According to latest comment , so for YOLOv4(CSPDarknet53)

  1. If you trained a model with QAT enabled, the mAP is around 82% . You get this value while running tlt-evaluate against the trt int8 engine , right?
  2. If you trained a model without QAT enabled, the mAP is 0 ?

Hi @Morganh , thanks for getting back to me.

for YOLOv4(CSPDarknet53)

If you trained a model with QAT enabled, the mAP is around 82% .
If you trained a model without QAT enabled, the mAP is 0 ?

Yes, but note that I only have this problem for tensorRT INT8 precision. In FP32/ FP16, both gets around 82%-84% accuracy.

 You get this value while running tlt-evaluate against the trt int8 engine , right?

No. I am using a python script to load and run model, and do pre/post processing. I have verified I get the same results from scripts as tao evaluate with .tlt model, but have not tested with tao evaluate + INT8 .engine file.
Also used the following reference for pre/post processing:

@Morganh I ran tests with tao evaluate + .engine for each engine:
I still got 0 mAP for the model trained without QAT, in INT8 precision, but FP32 engine converted from the same model achieved 83% mAP.

And model trained with QAT, in INT8 precision achieved 81.2% mAP with tao evaluate + .engine

So, the culprit may result in training without QAT .

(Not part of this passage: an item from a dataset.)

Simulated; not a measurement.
{"material": "amorphous SiO₂/largely crystalline HfO₂ with an oxide layer of 75% Lu and 25% Dy", "family": "dipole layers between amorphous silica and largely crystalline hafnia", "design": {"dopant": "Dy", "codopant": "Lu", "share": 75}, "added_cations_1e14_per_cm2": {"Dy": 1.81, "Lu": 5.44}, "method": "Learned potentials made this structure. NEP89 quenched the two films, and PET-MAD relaxed them, and then, with every mass set to 25 u, melted the middle of the stack at 5000 K, held it at 3200 K for 4.5 ps, cooled it to 1400 K in 9 ps and then to 100 K, and relaxed it. r²SCAN in our DFT code at 500 eV (PAW, Γ point, dipole correction) then relaxed it for up to 12 steps, towards 0.12 eV/Å. Atoms tagged 0 stayed where the potentials put them, and those tagged 2 moved as one body. The undoped stacks' and crystalline oxides' values were calculated beforehand in our DFT code, with the same PAW files. A threshold shift is the vacuum step of a blank, which is the same stack with a layer of HfO₂, less this stack's. The learned potential is poor for open 4f shells, so it melted Y in place of Dy, and only the DFT relaxation tells the two apart. There Dy is trivalent, with its 4f electrons held in the core, so their levels are left out of the gap.", "check_against_measurements": "This method missed its check: for six elements, differences between mean shifts were 0.32 V off, where 0.25 was allowed and predicting no change gives 0.44. That supports a large change's direction, and not its size. The other quantities are unchecked. Measured with Dy alone, in other stacks: about −0.25 V from a 1 nm cap, of which an unknown share reached the interface (Van Elshocht et al., Journal of Vacuum Science and Technology B 27, 209, 2009). No measured shift was compared for Lu.", "limits": "There is no silicon channel, gate metal or fixed charge, and the layer was put at the interface by hand. The potentials have no explicit long-range electrostatics. PET-MAD's energies favour large dipoles more than r²SCAN's do, so it probably exaggerates differences between layers. The slab's free faces can set its gap. The melt's height is fixed by an assumed volume for each oxide, which the added thickness mostly repeats.", "note": "This is one small glass. Its step scatters from glass to glass by 0.6 to 1.2 V, depending on the layer, so only the mean of many is a prediction. A state's shares are as our DFT code divides it among the atoms, and another division would give other shares.", "caution": "Some of these results are doubtful; see the notes after them.", "zero_of_the_shifts": "The blank only adds HfO₂ to HfO₂, which should shift nothing, yet its vacuum step lies 0.26 ± 0.05 V from that of the stack with no layer, for an unknown cause. So the zero of these shifts is unsure by about that much, and those from the blank were mostly more negative than the measured ones.", "threshold_shift_of_all_cells_V": {"mean": -0.384, "standard_error": 0.072, "cells": 127, "mean_from_the_stack_with_no_layer": -0.117}, "r2SCAN": {"vacuum_step_hafnia_less_silica_eV": -1.293, "slab_gap_eV": 4.193, "highest_filled_state_shares": {"O": 0.88, "Si": 0.0, "Hf": 0.02, "Lu": 0.09, "Dy": 0.01}, "lowest_empty_state_shares": {"O": 0.4, "Si": 0.0, "Hf": 0.59, "Lu": 0.0, "Dy": 0.0}, "threshold_shift_V": 0.295, "largest_force_left_eV_per_angstrom": 0.115, "dopants": {"Dy": {"effective_coordination_number": 4.1, "oxygen_bond_angstrom": 2.197, "share_of_its_oxygens_on_Si": 0.44, "share_of_its_oxygens_on_Hf": 0.44}, "Lu": {"effective_coordination_number": 4.96, "oxygen_bond_angstrom": 2.194, "share_of_its_oxygens_on_Si": 0.46, "share_of_its_oxygens_on_Hf": 0.46}}, "Si_O_Si_bridges": 42, "oxygens_on_one_Si": 12, "O_O_bonds": 0}, "structure_from_the_learned_potentials": {"cell_angstrom": [10.5, 10.5, 29.0], "elements": "O O Si Si Si Si O Si O O O Si O O O O O O O O Si Si Si Si O O O O O O O Si O O O O O O Si O Si O O O Si Si Si Si O O Si Si Si O O O Si O O O O O O Si Si Si O O O O O O Hf O O O Hf O Hf O O Hf Hf O Hf O O O O Hf O Hf Hf O O O O O O O O O O O O O O O O Hf O O Hf Hf O Hf O O O O Hf Hf Hf O Hf Hf Hf Hf O O O O O O Hf O O O O Hf Hf O O Hf Lu Lu O O O O Lu O Dy O Dy O Lu O O Lu O O O Lu", "tags": "01000011111001110101001001000010001001101101101111101111101100010011000011211122222122212221112211222121211111121222211212121221121122211211212111111111111111111111", "positions_angstrom": [[1.488, 1.186, 6.867], [3.502, 1.444, 9.693], [5.208, 3.607, 6.211], [2.001, 6.512, 8.432], [0.108, 1.765, 7.561], [2.524, 10.424, 6.641], [9.887, 3.661, 11.264], [7.827, 0.953, 11.716], [2.362, 5.866, 14.547], [2.886, 10.469, 11.793], [7.032, 2.318, 12.092], [10.142, 4.735, 7.861], [2.964, 9.984, 8.16], [1.655, 7.585, 12.606], [5.254, 9.614, 9.817], [7.495, 10.366, 12.806], [0.076, 7.246, 5.068], [9.172, 8.222, 19.903], [6.92, 10.474, 6.08], [4.256, 2.368, 11.93], [5.449, 0.636, 6.414], [6.545, 5.991, 6.353], [6.161, 5.813, 11.551], [3.738, 6.014, 6.076], [5.057, 3.62, 7.827], [2.299, 4.515, 16.697], [7.717, 6.801, 5.597], [5.443, 2.107, 5.734], [2.614, 6.814, 5.243], [1.752, 9.341, 5.709], [2.11, 6.923, 10.012], [5.653, 4.68, 8.891], [9.348, 0.839, 7.052], [1.266, 7.563, 7.436], [7.582, 8.485, 10.618], [9.539, 5.99, 7.041], [3.376, 6.123, 7.661], [0.546, 7.545, 15.119], [9.242, 5.07, 10.694], [9.103, 8.836, 6.182], [3.108, 1.431, 11.252], [0.15, 1.862, 9.212], [10.342, 3.314, 7.081], [9.579, 1.14, 11.587], [5.716, 3.108, 11.56], [9.23, 7.217, 5.997], [0.003, 2.263, 10.778], [4.197, 8.432, 16.07], [5.311, 5.777, 10.123], [9.118, 4.66, 9.121], [9.678, 8.582, 15.0], [4.172, 0.146, 9.039], [1.973, 7.382, 14.22], [6.02, 3.442, 9.988], [10.298, 6.255, 11.1], [1.933, 4.963, 12.025], [1.435, 6.34, 11.428], [7.96, 9.428, 8.277], [1.54, 2.121, 11.447], [7.413, 0.6, 10.193], [6.523, 4.466, 5.785], [3.907, 4.44, 5.648], [3.986, 0.092, 5.894], [6.985, 9.6, 9.656], [1.427, 7.761, 5.819], [8.323, 10.082, 6.85], [5.616, 4.496, 12.38], [6.078, 7.046, 12.537], [5.176, 6.732, 5.886], [1.083, 5.178, 8.472], [6.45, 5.825, 8.003], [5.37, 0.556, 8.033], [7.517, 1.788, 19.818], [5.712, 2.886, 20.076], [7.474, 4.261, 22.11], [3.992, 5.583, 18.36], [5.864, 9.739, 18.37], [9.225, 5.705, 20.22], [7.475, 8.042, 23.489], [0.479, 6.795, 21.908], [3.974, 4.267, 22.12], [5.725, 5.378, 22.393], [3.972, 8.045, 23.495], [7.484, 8.352, 17.93], [5.725, 0.133, 22.402], [0.474, 4.266, 22.119], [9.224, 1.496, 23.882], [5.819, 0.35, 20.223], [2.223, 1.501, 23.889], [3.974, 2.797, 23.513], [5.724, 1.498, 23.88], [0.501, 7.14, 19.773], [7.432, 7.133, 19.835], [2.146, 0.377, 20.147], [2.224, 9.193, 23.926], [2.224, 3.945, 23.933], [0.565, 5.742, 18.311], [2.225, 0.54, 16.65], [9.221, 3.941, 23.931], [0.477, 9.52, 22.11], [3.967, 1.548, 21.926], [5.599, 8.199, 19.68], [2.223, 6.751, 23.873], [4.107, 0.336, 18.385], [7.473, 1.543, 21.924], [9.243, 2.938, 20.125], [0.377, 3.2, 18.155], [5.692, 5.681, 20.298], [7.352, 5.762, 18.441], [5.76, 4.336, 18.573], [0.422, 3.484, 15.011], [3.962, 6.796, 21.909], [9.215, 9.634, 18.374], [0.476, 8.043, 23.494], [5.726, 9.189, 23.921], [2.224, 0.139, 22.407], [7.474, 9.516, 22.103], [0.477, 8.529, 18.206], [3.489, 8.354, 17.569], [3.972, 9.52, 22.11], [2.104, 9.79, 18.375], [0.474, 2.796, 23.514], [4.021, 1.754, 19.826], [9.225, 6.746, 23.861], [0.409, 1.827, 19.8], [9.224, 5.377, 22.393], [2.224, 5.383, 22.398], [3.923, 6.991, 19.794], [5.118, 9.802, 16.238], [5.727, 3.943, 23.932], [7.527, 3.206, 18.325], [9.02, 5.177, 16.645], [5.722, 6.749, 23.86], [0.476, 1.548, 21.927], [7.474, 2.794, 23.51], [2.217, 5.685, 20.28], [9.198, 0.369, 20.2], [9.223, 9.186, 23.919], [0.244, 0.571, 18.202], [9.172, 4.439, 18.566], [9.226, 0.133, 22.403], [3.033, 8.461, 14.857], [7.472, 6.79, 21.906], [2.203, 4.386, 18.629], [4.073, 5.04, 15.732], [0.436, 1.487, 16.026], [5.955, 4.638, 16.556], [3.677, 3.086, 14.841], [2.253, 2.869, 19.981], [7.48, 0.433, 18.209], [7.236, 6.431, 16.38], [7.8, 5.49, 11.27], [0.887, 10.314, 12.606], [9.674, 9.775, 16.118], [4.056, 1.49, 16.277], [8.346, 7.654, 14.946], [7.734, 8.33, 12.665], [9.836, 9.077, 13.466], [2.312, 8.211, 19.888], [1.956, 3.391, 13.586], [4.102, 2.965, 18.064], [5.105, 7.113, 15.849], [1.24, 1.177, 14.087], [0.507, 5.345, 15.987]]}, "structure_after_r2SCAN": {"cell_angstrom": [10.5, 10.5, 29.0], "elements": "O O Si Si Si Si O Si O O O Si O O O O O O O O Si Si Si Si O O O O O O O Si O O O O O O Si O Si O O O Si Si Si Si O O Si Si Si O O O Si O O O O O O Si Si Si O O O O O O Hf O O O Hf O Hf O O Hf Hf O Hf O O O O Hf O Hf Hf O O O O O O O O O O O O O O O O Hf O O Hf Hf O Hf O O O O Hf Hf Hf O Hf Hf Hf Hf O O O O O O Hf O O O O Hf Hf O O Hf Lu Lu O O O O Lu O Dy O Dy O Lu O O Lu O O O Lu", "tags": "01000011111001110101001001000010001001101101101111101111101100010011000011211122222122212221112211222121211111121222211212121221121122211211212111111111111111111111", "positions_angstrom": [[1.488, 1.186, 6.867], [3.493, 1.476, 9.625], [5.208, 3.607, 6.211], [2.001, 6.512, 8.432], [0.108, 1.765, 7.561], [2.524, 10.424, 6.641], [9.855, 3.644, 11.252], [7.838, 0.942, 11.697], [2.278, 5.815, 14.426], [2.916, 10.481, 11.721], [7.073, 2.322, 12.074], [10.142, 4.735, 7.861], [2.964, 9.984, 8.16], [1.602, 7.557, 12.502], [5.241, 9.62, 9.82], [7.483, 10.367, 12.792], [0.076, 7.246, 5.068], [9.064, 8.104, 19.693], [6.92, 10.474, 6.08], [4.302, 2.358, 11.839], [5.449, 0.636, 6.414], [6.545, 5.991, 6.353], [6.132, 5.8, 11.528], [3.738, 6.014, 6.076], [5.057, 3.62, 7.827], [2.156, 4.346, 16.481], [7.717, 6.801, 5.597], [5.443, 2.107, 5.734], [2.614, 6.814, 5.243], [1.752, 9.341, 5.709], [2.111, 6.939, 9.991], [5.653, 4.68, 8.891], [9.348, 0.839, 7.052], [1.266, 7.563, 7.436], [7.543, 8.453, 10.565], [9.539, 5.99, 7.041], [3.376, 6.123, 7.661], [0.503, 7.512, 15.005], [9.212, 5.052, 10.665], [9.103, 8.836, 6.182], [3.126, 1.448, 11.187], [0.143, 1.846, 9.202], [10.342, 3.314, 7.081], [9.581, 1.116, 11.552], [5.76, 3.102, 11.528], [9.23, 7.217, 5.997], [-0.011, 2.258, 10.756], [4.136, 8.342, 15.871], [5.261, 5.749, 10.115], [9.098, 4.629, 9.099], [9.65, 8.535, 14.843], [4.172, 0.146, 9.039], [1.913, 7.333, 14.1], [6.089, 3.453, 9.965], [10.275, 6.232, 11.036], [1.908, 4.919, 11.917], [1.408, 6.306, 11.356], [7.96, 9.428, 8.277], [1.541, 2.117, 11.386], [7.408, 0.588, 10.183], [6.523, 4.466, 5.785], [3.907, 4.44, 5.648], [3.986, 0.092, 5.894], [6.965, 9.601, 9.633], [1.427, 7.761, 5.819], [8.323, 10.082, 6.85], [5.642, 4.476, 12.37], [6.022, 7.036, 12.503], [5.176, 6.732, 5.886], [1.083, 5.178, 8.472], [6.45, 5.825, 8.003], [5.37, 0.556, 8.033], [7.399, 1.669, 19.598], [5.596, 2.767, 19.865], [7.358, 4.146, 21.882], [3.874, 5.461, 18.105], [5.766, 9.62, 18.152], [9.116, 5.59, 20.0], [7.358, 7.927, 23.26], [0.363, 6.681, 21.679], [3.858, 4.152, 21.891], [5.608, 5.263, 22.165], [3.856, 7.93, 23.266], [7.389, 8.23, 17.717], [5.608, 0.019, 22.173], [0.358, 4.151, 21.891], [9.108, 1.382, 23.653], [5.712, 0.229, 19.999], [2.107, 1.386, 23.661], [3.858, 2.682, 23.284], [5.608, 1.384, 23.651], [0.393, 7.023, 19.55], [7.323, 7.023, 19.617], [2.033, 0.255, 19.931], [2.108, 9.079, 23.697], [2.108, 3.831, 23.704], [0.449, 5.618, 18.092], [2.119, 0.458, 16.461], [9.104, 3.827, 23.702], [0.361, 9.405, 21.881], [3.85, 1.433, 21.698], [5.48, 8.073, 19.44], [2.106, 6.636, 23.644], [3.997, 0.202, 18.178], [7.356, 1.429, 21.696], [9.127, 2.824, 19.908], [0.249, 3.065, 17.925], [5.568, 5.563, 20.07], [7.25, 5.64, 18.241], [5.654, 4.213, 18.366], [0.279, 3.413, 14.821], [3.846, 6.681, 21.68], [9.11, 9.521, 18.177], [0.36, 7.929, 23.266], [5.61, 9.074, 23.692], [2.108, 0.024, 22.178], [7.358, 9.401, 21.874], [0.366, 8.409, 17.992], [3.377, 8.248, 17.334], [3.856, 9.406, 21.881], [1.994, 9.679, 18.159], [0.358, 2.682, 23.285], [3.909, 1.63, 19.6], [9.109, 6.632, 23.633], [0.295, 1.71, 19.586], [9.108, 5.262, 22.165], [2.108, 5.269, 22.17], [3.811, 6.864, 19.564], [5.048, 9.706, 16.039], [5.611, 3.828, 23.703], [7.409, 3.085, 18.115], [8.903, 5.052, 16.437], [5.606, 6.634, 23.631], [0.36, 1.434, 21.698], [7.358, 2.68, 23.281], [2.111, 5.565, 20.052], [9.087, 0.254, 19.984], [9.107, 9.072, 23.691], [0.145, 0.449, 18.004], [9.049, 4.318, 18.356], [9.109, 0.018, 22.174], [2.994, 8.417, 14.657], [7.356, 6.675, 21.677], [2.082, 4.258, 18.407], [3.969, 4.935, 15.597], [0.307, 1.418, 15.875], [5.875, 4.529, 16.355], [3.594, 2.992, 14.669], [2.141, 2.744, 19.748], [7.375, 0.321, 17.994], [7.155, 6.323, 16.182], [7.779, 5.504, 11.24], [0.882, 10.265, 12.46], [9.594, 9.735, 15.938], [3.961, 1.372, 16.072], [8.336, 7.579, 14.807], [7.692, 8.313, 12.606], [9.819, 9.021, 13.31], [2.209, 8.088, 19.654], [1.863, 3.318, 13.472], [4.008, 2.836, 17.841], [5.031, 7.019, 15.662], [1.175, 1.109, 13.959], [0.39, 5.266, 15.801]]}, "notes_on_the_results": {"known_limit": "Where our DFT code holds a lanthanide's 4f shell in the core, it uses pslibrary's PAW files with an added f projector. That projector was set by agreement with VASP, so a repeat in VASP isn't wholly independent. "}, "run_times": ["melt and quench of 2 cells with the learned potential PET-MAD, 64 runs (164 atoms): 2,667 to 5,602 s each on 4 vCPUs (AMD EPYC, Intel Xeon).", "r²SCAN relaxation in our DFT code, 127 runs (164 atoms): 112 to 2,844 s each on 16 vCPUs (AMD EPYC, Intel Xeon).", "HSE06 single point in our DFT code, 4 runs (164 atoms): 563 to 2,771 s each on 16 vCPUs (AMD EPYC, Intel Xeon)."]}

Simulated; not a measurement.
{"material": "amorphous Zr₀.₈Ca₀.₂O₁.₈ on 4H-SiC", "family": "amorphous insulators on GaN and silicon carbide", "design": {"channel": "4H-SiC", "host": "Zr", "guest": "Ca", "share": 0.2, "nitrogen": 0}, "what": "one periodic stack of amorphous Zr₀.₈Ca₀.₂O₁.₈ and 4H-SiC(0001), with two interfaces", "formula": "Ca7Zr28C120H24O75Si120", "method": "Quenched from the melt with the learned potential PET-MAD, and partly relaxed in r²SCAN with the channel's inner planes held. The barriers use this stack's line-up, HSE06 edges for the channel, and dielectric-dependent PBE0 edges for the vibrating glass. The channel is two mirrored halves, whose backs are capped with hydrogen and face each other across a gap.", "check_against_measurements": {"summary": "Barriers for holes were compared with 18 photoemission values from three groups, mostly of simple oxides on GaN. A change of insulator within one group's values was 0.63 eV off, against 1.03 eV for predicting no change, but among the metal oxides alone it was hardly better than predicting no change. Barriers for electrons failed the same check (1.6 eV off, no better than no change), and oxynitrides, the interface's own dipole and the other properties are unchecked.", "properties": {"barrier for holes": {"bar": "missed, with an error in a change of 0.63 eV, where 0.5 was allowed and predicting no change gives 1.03", "least_change_taken_as_resolved": "0.65 eV"}}, "failed": {"barrier for electrons": "an error in a change of 1.63 eV, against a bar of 0.50 and 1.60 for predicting no change"}}, "known_limit": "Against 12 measured cases on GaN and SiC, ten of this method's conduction edges were within about 0.8 eV, as often high as low. MgO's was about 3 eV too low, and that of an oxide of Al and Ti 1.5 eV too high. So a change in the barrier for electrons between insulators was no better than predicting none.", "caveats": ["By our own rule, a cell is partly crystallised if its cations' strongest Bragg peak is over half a perfect crystal's. Glassy ones have 0.15 to 0.4 of it, and some lie between.", "The hybrid's gaps of these glasses can miss those of real films by about 2 eV either way. Silica's is 9.9 eV against a measured 8.9 (Afanas'ev and Stesmans, 2000), and MgO's barriers on GaN are 2.3 eV for holes and 0.1 for electrons, against a measured 1.2 and 2.8 (Supardan and colleagues, 2019)."], "quench_ps": 13.8, "partly_crystallised": false, "strongest_bragg_peak_of_the_cations": 0.321, "barriers_ev": {"electrons": 1.001, "holes": 1.68}, "r2scan_gap_at_one_k_point_ev": 1.739, "largest_force_left_ev_angstrom": 0.197, "structure_from_learned_potential": {"lattice_angstrom": [[9.228, 5.328, 0.0], [-9.228, 5.328, 0.0], [0.0, 0.0, 45.638]], "sites_fractional": [["Si", 0.0021, 0.5019, 0.6004], ["Si", 0.1638, 0.8346, 0.6001], ["Si", 0.0018, 0.0021, 0.6014], ["Si", 0.1668, 0.3323, 0.6006], ["Si", 0.3314, 0.6684, 0.5988], ["Si", 0.3348, 0.1679, 0.5999], ["Si", 0.4984, 0.5085, 0.6018], ["Si", 0.6715, 0.8371, 0.6001], ["Si", 0.5004, 0.9987, 0.6009], ["Si", 0.6641, 0.3346, 0.602], ["Si", 0.8317, 0.6675, 0.6011], ["Si", 0.8335, 0.1692, 0.6006], ["C", 0.1652, 0.6688, 0.5861], ["C", 0.3339, 0.9994, 0.5871], ["C", 0.1669, 0.1667, 0.5867], ["C", 0.3301, 0.5006, 0.5866], ["C", 0.5017, 0.8338, 0.5865], ["C", 0.5007, 0.3387, 0.5877], ["C", 0.6679, 0.6693, 0.5866], ["C", 0.8366, 0.0042, 0.587], ["C", 0.6657, 0.1683, 0.5874], ["C", 0.8331, 0.5002, 0.5881], ["C", 0.9982, 0.8346, 0.5869], ["C", 0.0006, 0.3346, 0.587], ["Si", 0.1661, 0.6669, 0.545], ["Si", 0.3335, 0.9998, 0.5455], ["Si", 0.1664, 0.1665, 0.5454], ["Si", 0.3328, 0.4997, 0.5453], ["Si", 0.5005, 0.8335, 0.5452], ["Si", 0.5004, 0.3347, 0.5459], ["Si", 0.6669, 0.667, 0.5455], ["Si", 0.8341, 0.0007, 0.5455], ["Si", 0.6663, 0.1671, 0.5457], ["Si", 0.8329, 0.4998, 0.5459], ["Si", 0.9994, 0.8337, 0.5455], ["Si", 0.0001, 0.3335, 0.5454], ["C", 0.1667, 0.5, 0.5316], ["C", 0.3333, 0.8333, 0.5316], ["C", 0.1667, 1.0, 0.5316], ["C", 0.3333, 0.3333, 0.5316], ["C", 0.5, 0.6667, 0.5316], ["C", 0.5, 0.1667, 0.5316], ["C", 0.6667, 0.5, 0.5316], ["C", 0.8333, 0.8333, 0.5316], ["C", 0.6667, 1.0, 0.5316], ["C", 0.8333, 0.3333, 0.5316], ["C", 0.0, 0.6667, 0.5316], ["C", 0.0, 0.1667, 0.5316], ["Si", 0.1667, 0.5, 0.4901], ["Si", 0.3333, 0.8333, 0.4901], ["Si", 0.1667, 1.0, 0.4901], ["Si", 0.3333, 0.3333, 0.4901], ["Si", 0.5, 0.6667, 0.4901], ["Si", 0.5, 0.1667, 0.4901], ["Si", 0.6667, 0.5, 0.4901], ["Si", 0.8333, 0.8333, 0.4901], ["Si", 0.6667, 1.0, 0.4901], ["Si", 0.8333, 0.3333, 0.4901], ["Si", 0.0, 0.6667, 0.4901], ["Si", 0.0, 0.1667, 0.4901], ["C", 0.1667, 0.6667, 0.4763], ["C", 0.3333, 0.0, 0.4763], ["C", 0.1667, 0.1667, 0.4763], ["C", 0.3333, 0.5, 0.4763], ["C", 0.5, 0.8333, 0.4763], ["C", 0.5, 0.3333, 0.4763], ["C", 0.6667, 0.6667, 0.4763], ["C", 0.8333, 0.0, 0.4763], ["C", 0.6667, 0.1667, 0.4763], ["C", 0.8333, 0.5, 0.4763], ["C", 0.0, 0.8333, 0.4763], ["C", 0.0, 0.3333, 0.4763], ["Si", 0.1667, 0.6667, 0.4349], ["Si", 0.3333, 0.0, 0.4349], ["Si", 0.1667, 0.1667, 0.4349], ["Si", 0.3333, 0.5, 0.4349], ["Si", 0.5, 0.8333, 0.4349], ["Si", 0.5, 0.3333, 0.4349], ["Si", 0.6667, 0.6667, 0.4349], ["Si", 0.8333, 0.0, 0.4349], ["Si", 0.6667, 0.1667, 0.4349], ["Si", 0.8333, 0.5, 0.4349], ["Si", 0.0, 0.8333, 0.4349], ["Si", 0.0, 0.3333, 0.4349], ["C", 1.0, 0.5, 0.4213], ["C", 0.1667, 0.8333, 0.4213], ["C", 0.0, 0.0, 0.4213], ["C", 0.1667, 0.3333, 0.4213], ["C", 0.3333, 0.6667, 0.4213], ["C", 0.3333, 0.1667, 0.4213], ["C", 0.5, 0.5, 0.4213], ["C", 0.6667, 0.8333, 0.4213], ["C", 0.5, 1.0, 0.4213], ["C", 0.6667, 0.3333, 0.4213], ["C", 0.8333, 0.6667, 0.4213], ["C", 0.8333, 0.1667, 0.4213], ["Si", 1.0, 0.5, 0.3798], ["Si", 0.1667, 0.8333, 0.3798], ["Si", 0.0, 0.0, 0.3798], ["Si", 0.1667, 0.3333, 0.3798], ["Si", 0.3333, 0.6667, 0.3798], ["Si", 0.3333, 0.1667, 0.3798], ["Si", 0.5, 0.5, 0.3798], ["Si", 0.6667, 0.8333, 0.3798], ["Si", 0.5, 1.0, 0.3798], ["Si", 0.6667, 0.3333, 0.3798], ["Si", 0.8333, 0.6667, 0.3798], ["Si", 0.8333, 0.1667, 0.3798], ["C", 0.1667, 0.6667, 0.366], ["C", 0.3333, 0.0, 0.366], ["C", 0.1667, 0.1667, 0.366], ["C", 0.3333, 0.5, 0.366], ["C", 0.5, 0.8333, 0.366], ["C", 0.5, 0.3333, 0.366], ["C", 0.6667, 0.6667, 0.366], ["C",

So, the culprit may result in training without QAT

  • As mentioned before, we got good results with YOLOV4(resnet18) backbone in INT8 precision, with even 10% of calibration data (without QAT).
  • Based on the documentation and our previous TensorRT implementations outside TAO (without QAT), QAT is optional and we should still get reasonable performance with by performing calibration.

Based on our experience this is specific to YOLOv4 with CSPDarknet53 backbone in INT8? Would it be beneficial to report this an issue?

Could you help add “--force_ptq” flag when you export the tlt model, and then retry?

--force_ptq : Flag to force post training quantization for QAT models.

More, I will try to reproduce your result with KITTI public dataset.

1 Like

Could you help add “ –force_ptq ” flag when you export the tlt model, and then retry?
could you pleas explain how this may help? and how do we find for which models we need to apply vs not? thanks

It is for DLA specific case.
See DetectNet_v2 — TAO Toolkit 3.22.05 documentation
However, the current version of QAT doesnt natively support DLA int8 deployment on Jetson. To deploy this model on Jetson with DLA int8 , use the --force_ptq flag to use TensorRT post-training quantization to generate the calibration cache file.

And https://developer.nvidia.com/blog/improving-int8-accuracy-using-quantization-aware-training-and-tao-toolkit/
To deploy this model with the DLA, you must generate the calibration cache file using PTQ on the QAT-trained .tlt model file. You can do this by setting the force_ptq flag over the command line when running export .

we are not using DLA. And also we are having an issue with training without enabling QAT (not QAT enabled). so as I undertand, we dont need to use –force_ptq. Is that correct? Please let me know. thanks alot for the quick response.